TASK PROMPT: Your job with the data below is to output exactly the lines from the one holding "A neutral O" down to the one holding "0.374 states/eV per atom.", both included, and no others.

== MATERIAL FOR THE TASK ==

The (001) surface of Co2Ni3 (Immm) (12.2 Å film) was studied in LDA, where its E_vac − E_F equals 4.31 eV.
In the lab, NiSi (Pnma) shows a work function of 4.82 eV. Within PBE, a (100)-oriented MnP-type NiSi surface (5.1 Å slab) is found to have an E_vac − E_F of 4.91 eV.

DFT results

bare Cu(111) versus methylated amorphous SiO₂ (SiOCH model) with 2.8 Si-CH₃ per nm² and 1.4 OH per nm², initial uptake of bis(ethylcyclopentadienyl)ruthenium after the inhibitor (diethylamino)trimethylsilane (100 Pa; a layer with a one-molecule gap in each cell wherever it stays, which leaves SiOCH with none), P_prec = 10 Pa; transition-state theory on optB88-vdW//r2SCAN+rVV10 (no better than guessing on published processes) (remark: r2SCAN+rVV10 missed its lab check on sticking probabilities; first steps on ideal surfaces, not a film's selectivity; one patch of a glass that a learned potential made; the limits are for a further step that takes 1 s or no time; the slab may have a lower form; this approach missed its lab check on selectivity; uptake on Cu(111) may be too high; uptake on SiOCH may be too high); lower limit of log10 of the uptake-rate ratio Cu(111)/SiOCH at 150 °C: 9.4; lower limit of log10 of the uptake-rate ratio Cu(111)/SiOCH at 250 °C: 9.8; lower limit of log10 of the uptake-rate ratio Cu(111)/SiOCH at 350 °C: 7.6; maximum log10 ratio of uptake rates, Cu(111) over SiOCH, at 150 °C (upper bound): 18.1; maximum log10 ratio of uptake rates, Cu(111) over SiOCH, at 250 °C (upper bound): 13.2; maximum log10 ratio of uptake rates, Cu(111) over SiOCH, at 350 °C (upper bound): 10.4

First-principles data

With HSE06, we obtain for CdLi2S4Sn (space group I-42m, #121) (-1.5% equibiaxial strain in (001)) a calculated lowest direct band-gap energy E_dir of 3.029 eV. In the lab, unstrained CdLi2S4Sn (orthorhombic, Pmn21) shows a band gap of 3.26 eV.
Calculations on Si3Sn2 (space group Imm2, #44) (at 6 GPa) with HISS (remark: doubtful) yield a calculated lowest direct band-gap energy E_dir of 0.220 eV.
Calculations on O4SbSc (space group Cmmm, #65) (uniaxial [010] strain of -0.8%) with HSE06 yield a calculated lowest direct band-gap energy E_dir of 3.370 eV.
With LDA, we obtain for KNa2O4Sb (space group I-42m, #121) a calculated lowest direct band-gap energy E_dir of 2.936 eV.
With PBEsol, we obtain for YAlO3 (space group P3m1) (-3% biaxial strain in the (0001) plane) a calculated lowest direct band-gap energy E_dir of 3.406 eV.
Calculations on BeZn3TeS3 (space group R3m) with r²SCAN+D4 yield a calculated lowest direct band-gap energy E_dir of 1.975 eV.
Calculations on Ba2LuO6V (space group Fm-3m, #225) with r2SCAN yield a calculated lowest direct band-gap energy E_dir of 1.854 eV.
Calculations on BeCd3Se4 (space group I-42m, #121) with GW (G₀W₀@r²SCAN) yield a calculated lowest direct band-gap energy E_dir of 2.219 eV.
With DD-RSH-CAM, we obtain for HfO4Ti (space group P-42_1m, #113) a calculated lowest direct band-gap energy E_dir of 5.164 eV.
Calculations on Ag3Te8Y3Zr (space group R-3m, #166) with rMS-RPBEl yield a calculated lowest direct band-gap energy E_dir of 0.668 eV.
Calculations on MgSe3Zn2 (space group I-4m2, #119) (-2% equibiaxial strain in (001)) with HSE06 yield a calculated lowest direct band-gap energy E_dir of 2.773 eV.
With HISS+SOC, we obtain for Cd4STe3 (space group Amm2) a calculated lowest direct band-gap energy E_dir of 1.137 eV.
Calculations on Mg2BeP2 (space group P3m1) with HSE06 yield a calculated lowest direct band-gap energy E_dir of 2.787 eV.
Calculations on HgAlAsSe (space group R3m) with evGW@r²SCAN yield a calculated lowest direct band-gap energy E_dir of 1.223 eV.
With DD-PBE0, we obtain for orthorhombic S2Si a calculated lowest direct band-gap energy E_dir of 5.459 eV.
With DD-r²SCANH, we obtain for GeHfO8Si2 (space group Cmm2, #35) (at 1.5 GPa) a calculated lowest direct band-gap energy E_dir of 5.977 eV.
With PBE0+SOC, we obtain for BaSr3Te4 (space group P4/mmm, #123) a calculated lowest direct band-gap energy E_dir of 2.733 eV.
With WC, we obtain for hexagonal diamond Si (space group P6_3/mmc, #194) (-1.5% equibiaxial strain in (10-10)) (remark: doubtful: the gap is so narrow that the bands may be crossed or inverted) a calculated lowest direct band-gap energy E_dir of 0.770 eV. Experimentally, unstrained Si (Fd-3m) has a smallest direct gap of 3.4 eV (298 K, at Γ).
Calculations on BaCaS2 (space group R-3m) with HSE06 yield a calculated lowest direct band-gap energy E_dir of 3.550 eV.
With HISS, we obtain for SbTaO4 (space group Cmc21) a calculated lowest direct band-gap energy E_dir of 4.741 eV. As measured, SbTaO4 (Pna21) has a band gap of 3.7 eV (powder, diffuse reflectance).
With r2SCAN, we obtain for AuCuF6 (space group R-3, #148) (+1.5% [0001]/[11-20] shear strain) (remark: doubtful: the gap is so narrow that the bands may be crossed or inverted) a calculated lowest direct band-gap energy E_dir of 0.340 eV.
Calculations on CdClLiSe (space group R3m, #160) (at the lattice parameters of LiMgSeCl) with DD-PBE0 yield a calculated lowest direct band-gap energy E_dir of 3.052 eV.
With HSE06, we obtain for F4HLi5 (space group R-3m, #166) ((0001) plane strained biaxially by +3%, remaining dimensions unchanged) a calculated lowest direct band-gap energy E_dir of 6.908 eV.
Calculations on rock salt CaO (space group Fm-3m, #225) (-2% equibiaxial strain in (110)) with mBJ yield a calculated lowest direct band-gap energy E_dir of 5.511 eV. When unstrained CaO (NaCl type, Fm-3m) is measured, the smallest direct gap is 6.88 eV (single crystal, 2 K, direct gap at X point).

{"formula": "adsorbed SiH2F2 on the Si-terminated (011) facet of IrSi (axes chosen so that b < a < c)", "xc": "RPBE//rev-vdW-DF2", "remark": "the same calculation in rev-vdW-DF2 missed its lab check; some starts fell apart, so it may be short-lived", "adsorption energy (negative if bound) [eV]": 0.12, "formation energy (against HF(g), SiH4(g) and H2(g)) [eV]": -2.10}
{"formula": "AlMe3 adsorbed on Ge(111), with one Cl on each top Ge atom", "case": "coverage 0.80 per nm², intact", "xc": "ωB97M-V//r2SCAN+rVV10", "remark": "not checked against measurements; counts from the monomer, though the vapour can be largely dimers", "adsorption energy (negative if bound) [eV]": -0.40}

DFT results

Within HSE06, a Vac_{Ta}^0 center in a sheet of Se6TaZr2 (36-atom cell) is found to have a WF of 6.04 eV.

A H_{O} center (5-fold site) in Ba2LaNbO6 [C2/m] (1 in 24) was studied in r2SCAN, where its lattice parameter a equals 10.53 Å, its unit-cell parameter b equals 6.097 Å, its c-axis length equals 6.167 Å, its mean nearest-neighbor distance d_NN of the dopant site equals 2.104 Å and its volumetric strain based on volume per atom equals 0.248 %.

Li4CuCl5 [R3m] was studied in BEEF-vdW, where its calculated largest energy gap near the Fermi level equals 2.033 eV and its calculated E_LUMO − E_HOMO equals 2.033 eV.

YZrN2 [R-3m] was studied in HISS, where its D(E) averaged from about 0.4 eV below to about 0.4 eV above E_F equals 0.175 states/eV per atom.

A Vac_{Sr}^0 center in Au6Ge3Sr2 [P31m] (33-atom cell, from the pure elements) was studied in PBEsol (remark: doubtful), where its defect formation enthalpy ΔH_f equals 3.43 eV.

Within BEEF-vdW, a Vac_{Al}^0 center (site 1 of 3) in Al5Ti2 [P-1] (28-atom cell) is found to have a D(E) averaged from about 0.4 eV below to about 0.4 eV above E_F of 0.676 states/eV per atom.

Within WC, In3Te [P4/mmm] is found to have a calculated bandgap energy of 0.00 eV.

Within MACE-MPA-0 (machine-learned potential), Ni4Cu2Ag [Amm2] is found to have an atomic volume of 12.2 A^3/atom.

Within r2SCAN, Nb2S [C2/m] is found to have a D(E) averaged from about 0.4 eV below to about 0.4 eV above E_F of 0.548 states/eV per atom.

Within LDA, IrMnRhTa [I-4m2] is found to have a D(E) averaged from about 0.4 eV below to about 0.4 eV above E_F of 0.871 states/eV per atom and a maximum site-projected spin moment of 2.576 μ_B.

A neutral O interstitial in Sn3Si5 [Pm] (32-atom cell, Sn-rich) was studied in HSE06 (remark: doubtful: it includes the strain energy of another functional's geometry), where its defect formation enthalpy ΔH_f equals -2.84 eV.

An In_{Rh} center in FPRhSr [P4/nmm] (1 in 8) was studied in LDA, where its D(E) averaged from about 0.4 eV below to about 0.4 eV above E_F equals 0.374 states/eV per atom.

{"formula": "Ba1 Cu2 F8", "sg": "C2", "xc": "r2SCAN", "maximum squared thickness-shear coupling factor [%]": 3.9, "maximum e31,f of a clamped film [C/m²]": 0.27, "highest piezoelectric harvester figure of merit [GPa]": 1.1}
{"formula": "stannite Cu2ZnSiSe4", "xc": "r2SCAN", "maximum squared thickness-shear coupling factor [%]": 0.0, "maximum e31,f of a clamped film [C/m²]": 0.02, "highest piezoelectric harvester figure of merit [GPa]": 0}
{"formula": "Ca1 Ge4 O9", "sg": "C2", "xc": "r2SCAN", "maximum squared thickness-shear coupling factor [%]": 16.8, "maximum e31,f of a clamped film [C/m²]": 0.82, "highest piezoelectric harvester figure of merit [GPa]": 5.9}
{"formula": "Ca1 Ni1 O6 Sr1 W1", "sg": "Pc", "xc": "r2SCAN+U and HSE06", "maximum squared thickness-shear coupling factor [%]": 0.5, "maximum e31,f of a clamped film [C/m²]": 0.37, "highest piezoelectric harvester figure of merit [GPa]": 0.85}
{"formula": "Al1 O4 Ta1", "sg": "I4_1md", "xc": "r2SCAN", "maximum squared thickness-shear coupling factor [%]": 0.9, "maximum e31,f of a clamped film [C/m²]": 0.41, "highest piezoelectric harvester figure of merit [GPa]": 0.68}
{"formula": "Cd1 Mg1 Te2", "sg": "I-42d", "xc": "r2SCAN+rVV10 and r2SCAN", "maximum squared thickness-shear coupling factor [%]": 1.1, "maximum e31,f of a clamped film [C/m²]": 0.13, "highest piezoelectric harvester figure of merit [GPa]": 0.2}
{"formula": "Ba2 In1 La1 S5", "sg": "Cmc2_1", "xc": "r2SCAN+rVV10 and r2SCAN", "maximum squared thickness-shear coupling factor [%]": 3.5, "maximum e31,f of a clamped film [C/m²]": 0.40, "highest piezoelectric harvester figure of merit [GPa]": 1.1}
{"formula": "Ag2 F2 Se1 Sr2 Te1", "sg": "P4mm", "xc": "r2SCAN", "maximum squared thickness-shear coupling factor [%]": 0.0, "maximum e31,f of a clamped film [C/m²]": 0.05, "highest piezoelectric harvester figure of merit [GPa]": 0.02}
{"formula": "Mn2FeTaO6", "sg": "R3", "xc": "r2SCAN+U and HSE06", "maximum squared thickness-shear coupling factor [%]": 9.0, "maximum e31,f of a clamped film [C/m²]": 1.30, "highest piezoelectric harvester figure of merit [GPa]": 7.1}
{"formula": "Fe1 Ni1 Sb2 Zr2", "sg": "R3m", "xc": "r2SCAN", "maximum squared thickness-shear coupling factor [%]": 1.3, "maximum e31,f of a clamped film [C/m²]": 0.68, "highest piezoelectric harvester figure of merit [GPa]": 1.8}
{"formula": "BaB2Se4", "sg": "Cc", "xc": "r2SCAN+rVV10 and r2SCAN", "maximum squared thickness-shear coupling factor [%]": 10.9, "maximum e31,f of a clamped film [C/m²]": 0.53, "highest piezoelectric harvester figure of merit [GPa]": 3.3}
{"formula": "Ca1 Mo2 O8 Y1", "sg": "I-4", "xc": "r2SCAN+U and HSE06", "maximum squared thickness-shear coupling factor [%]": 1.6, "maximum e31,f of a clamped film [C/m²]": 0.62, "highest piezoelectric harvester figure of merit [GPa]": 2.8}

===

SOLVED PROBLEM:
A neutral O interstitial in Sn3Si5 [Pm] (32-atom cell, Sn-rich) was studied in HSE06 (remark: doubtful: it includes the strain energy of another functional's geometry), where its defect formation enthalpy ΔH_f equals -2.84 eV.

An In_{Rh} center in FPRhSr [P4/nmm] (1 in 8) was studied in LDA, where its D(E) averaged from about 0.4 eV below to about 0.4 eV above E_F equals 0.374 states/eV per atom.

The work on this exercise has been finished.